The wording matters. The ISS does not simply switch off at midnight on January 1, 2030. Its end depends on partner commitments, station health, political decisions, the deorbit vehicle, and the availability of alternatives. There has already been discussion in Washington about extending operations if the transition requires more time.
Still, 2030 is the planning line. The station is ageing. Keeping it flying indefinitely would require money, risk acceptance and continued partner alignment.
The commercial bridge is not built yet
NASA’s intended answer is not another government-owned ISS. It is a market in which NASA buys services from privately owned stations. On its commercial space station page, NASA says it is supporting the development of commercially owned and operated space stations, using a phased approach through design, development, demonstration, certification and service procurement.
That approach may work. Axiom Space, Starlab, Orbital Reef and Vast have all put forward station concepts or development paths, with different levels of NASA support and private backing. But as of mid-2026, no commercial replacement is already operating as a crewed free-flying station. The distinction between a funded development programme and a certified orbital destination is the whole issue.
Commercial crew and cargo services show that NASA can shift major human spaceflight functions to private providers over time. They also show that certification, hardware development, launch cadence and safety culture take time. A station is not only a module. It is life support, power, docking, crew transport, cargo logistics, emergency return, ground operations, user demand and a business case that survives beyond NASA as anchor customer.
This is the gap in which Tiangong becomes strategically interesting. If one or more commercial stations are crew-ready before ISS retirement, the US-led low Earth orbit presence continues with a different ownership model. If they are late, Tiangong’s political weight rises even if its physical scale remains smaller.
What an orbital gap would mean
The most immediate consequence would be symbolic. Since November 2000, there has been an unbroken human presence on the ISS. If the post-ISS platform is Chinese rather than international or commercial, the centre of gravity in low Earth orbit would look different.
There would also be practical consequences. Access to a crewed orbital laboratory shapes research schedules, astronaut training, diplomatic partnerships, visiting-vehicle standards, and the commercial ecosystem around microgravity work. If Tiangong were the only permanently crewed station, countries and companies that wanted human-tended experiments in orbit would have fewer options.

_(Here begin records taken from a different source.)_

# Estimates from a network trained on simulations for materials that may not exist

Task: estimate the ML-r2SCAN result for a neutral Ga vacancy in Cr2GaZr (P63/mmc) (Ga-rich).
Answer: formation energy E_f 2.85 eV

Task: estimate the ML-r2SCAN result for a neutral C vacancy in NbV2C2 (Immm) (C-rich).
Answer: formation energy E_f 2.20 eV

Task: estimate the ML-r²SCAN+U result for a neutral vacancy on the oxygen sublattice (V_{O}) in trigonal NiPbIO₆ (P312) (O-rich limit).
Answer: formation energy E_f 1.27 eV

Q: What does ML-r2SCAN give for a neutral vacancy on the sulfur sublattice (V_{S}) in monoclinic Hf₂MgBaS₆ (C2/m) (S-rich limit)?
A: The formation energy E_f is 4.39 eV.

Task: estimate the ML-r2SCAN result for a neutral vacancy on the tin sublattice (V_{Sn}) in tetragonal Sn₆Ru₄Cu (I4̄2m) (Sn-rich limit).
Answer: formation energy E_f 2.90 eV

Task: estimate the ML-r2SCAN result for a neutral N vacancy in Ga4As3N (P-43m) (N-rich).
Answer: formation energy E_f 1.63 eV

Q: What does ML-r²SCAN+rVV10 give for a neutral vacancy on the oxygen sublattice (V_{O}) in portlandite calcium hydroxide (O-rich limit)?
A: The formation energy E_f is 4.08 eV.

Task: estimate the ML-r2SCAN result for a neutral vacancy on the silicon sublattice (V_{Si}) in hexagonal Hf₅Si₃ (P6₃/mcm) (Si-rich limit).
Answer: formation energy E_f 4.09 eV

Task: estimate the ML-r2SCAN result for a neutral Zn vacancy in Hf2Nb5Zn5 (P-1) (Zn-rich).
Answer: formation energy E_f 2.01 eV

Q: What does ML-r²SCAN+rVV10 give for a neutral vacancy on the copper sublattice (V_{Cu}) in cubic NbCu₃Te₄ (P4̄3m) (Cu-rich limit)?
A: The formation energy E_f is 0.93 eV.

Task: estimate the ML-r2SCAN result for a neutral vacancy on the nitrogen sublattice (V_{N}) in monoclinic W₅N₂ (C2/c) (N-rich limit).
Answer: formation energy E_f 1.54 eV

Q: What does ML-r2SCAN give for a neutral vacancy on the silver sublattice (V_{Ag}) in rhombohedral AgCrS₂ (silver chromium disulfide) (R3m) (Ag-rich limit)?
A: The formation energy E_f is 0.57 eV.

Task: estimate the ML-r²SCAN+rVV10 result for a neutral Mn vacancy in MnO (Fm-3m) (Mn-rich).
Answer: formation energy E_f 2.63 eV

Q: What does ML-r2SCAN give for a neutral Al vacancy in Y10CoAl3 (P63/mmc) (Al-rich)?
A: The formation energy E_f is 2.12 eV.

Q: What does ML-r²SCAN+rVV10 give for a neutral vacancy on the oxygen sublattice (V_{O}) in monoclinic C₁₀H₁₈CoN₂O₈ (P2₁/c) (O-rich limit)?
A: The formation energy E_f is 3.61 eV.

Q: What does ML-r2SCAN give for a neutral vacancy on the bismuth sublattice (V_{Bi}) in tetragonal BiNbBa (I4/mmm) (Bi-rich limit)?
A: The formation energy E_f is 3.54 eV.

Task: estimate the ML-r2SCAN result for a neutral vacancy on the chromium sublattice (V_{Cr}) in orthorhombic Cr₂Ge (Fddd) (Cr-rich limit).
Answer: formation energy E_f 0.67 eV

Q: What does ML-r2SCAN give for a neutral N vacancy in HeLa8N8 (F-43m) (N-rich)?
A: The formation energy E_f is 1.98 eV.

Q: What does ML-r²SCAN+rVV10 give for a neutral vacancy on the tellurium sublattice (V_{Te}) in monoclinic Pb₂Tl₂Te₃ (C2/c) (Te-rich limit)?
A: The formation energy E_f is 1.97 eV.

Task: estimate the ML-r²SCAN+rVV10 result for a neutral In vacancy in Sr3In2As4 (Pnnm) (In-rich).
Answer: formation energy E_f 2.96 eV

Task: estimate the ML-r²SCAN+U result for a neutral vacancy on the oxygen sublattice (V_{O}) in orthorhombic NiTm₂BaO₅ (Pnma) (O-rich limit).
Answer: formation energy E_f 5.64 eV

Task: estimate the ML-r²SCAN+rVV10 result for a neutral vacancy on the oxygen sublattice (V_{O}) in orthorhombic AgYBaO₃ (Cmcm) (O-rich limit).
Answer: formation energy E_f 3.89 eV

Task: estimate the ML-r2SCAN result for a neutral vacancy on the nitrogen sublattice (V_{N}) in hexagonal Ti₄InN₃ (P6₃/mmc) (N-rich limit).
Answer: formation energy E_f 3.59 eV

Task: estimate the ML-r2SCAN result for a neutral Te vacancy in GeV4Te8 (I-4m2) (Te-rich).
Answer: formation energy E_f 1.56 eV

That does not mean China would automatically inherit the role the ISS has played. Tiangong is smaller. Its governance is different. Its openness to foreign users is mediated through Chinese institutions and agreements, not through the ISS intergovernmental structure. The ISS was built as a shared programme among former rivals and close allies. Tiangong is a national platform with selective international openings.
But the possibility itself is a measure of how much the orbital map has changed. A policy meant to restrict cooperation helped preserve distance between the US and Chinese human spaceflight programmes. China then built the capability to operate without that cooperation. The question now is whether the United States and its partners can complete their own transition before the old station is gone.
The next few years will be less about slogans than schedules. Watch the ISS deorbit vehicle, any move to extend station operations, the first real commercial station hardware in orbit, and China’s next crew rotations. The outcome will not be decided by one law or one launch. It will be decided by which system is still inhabited when the ISS era finally ends.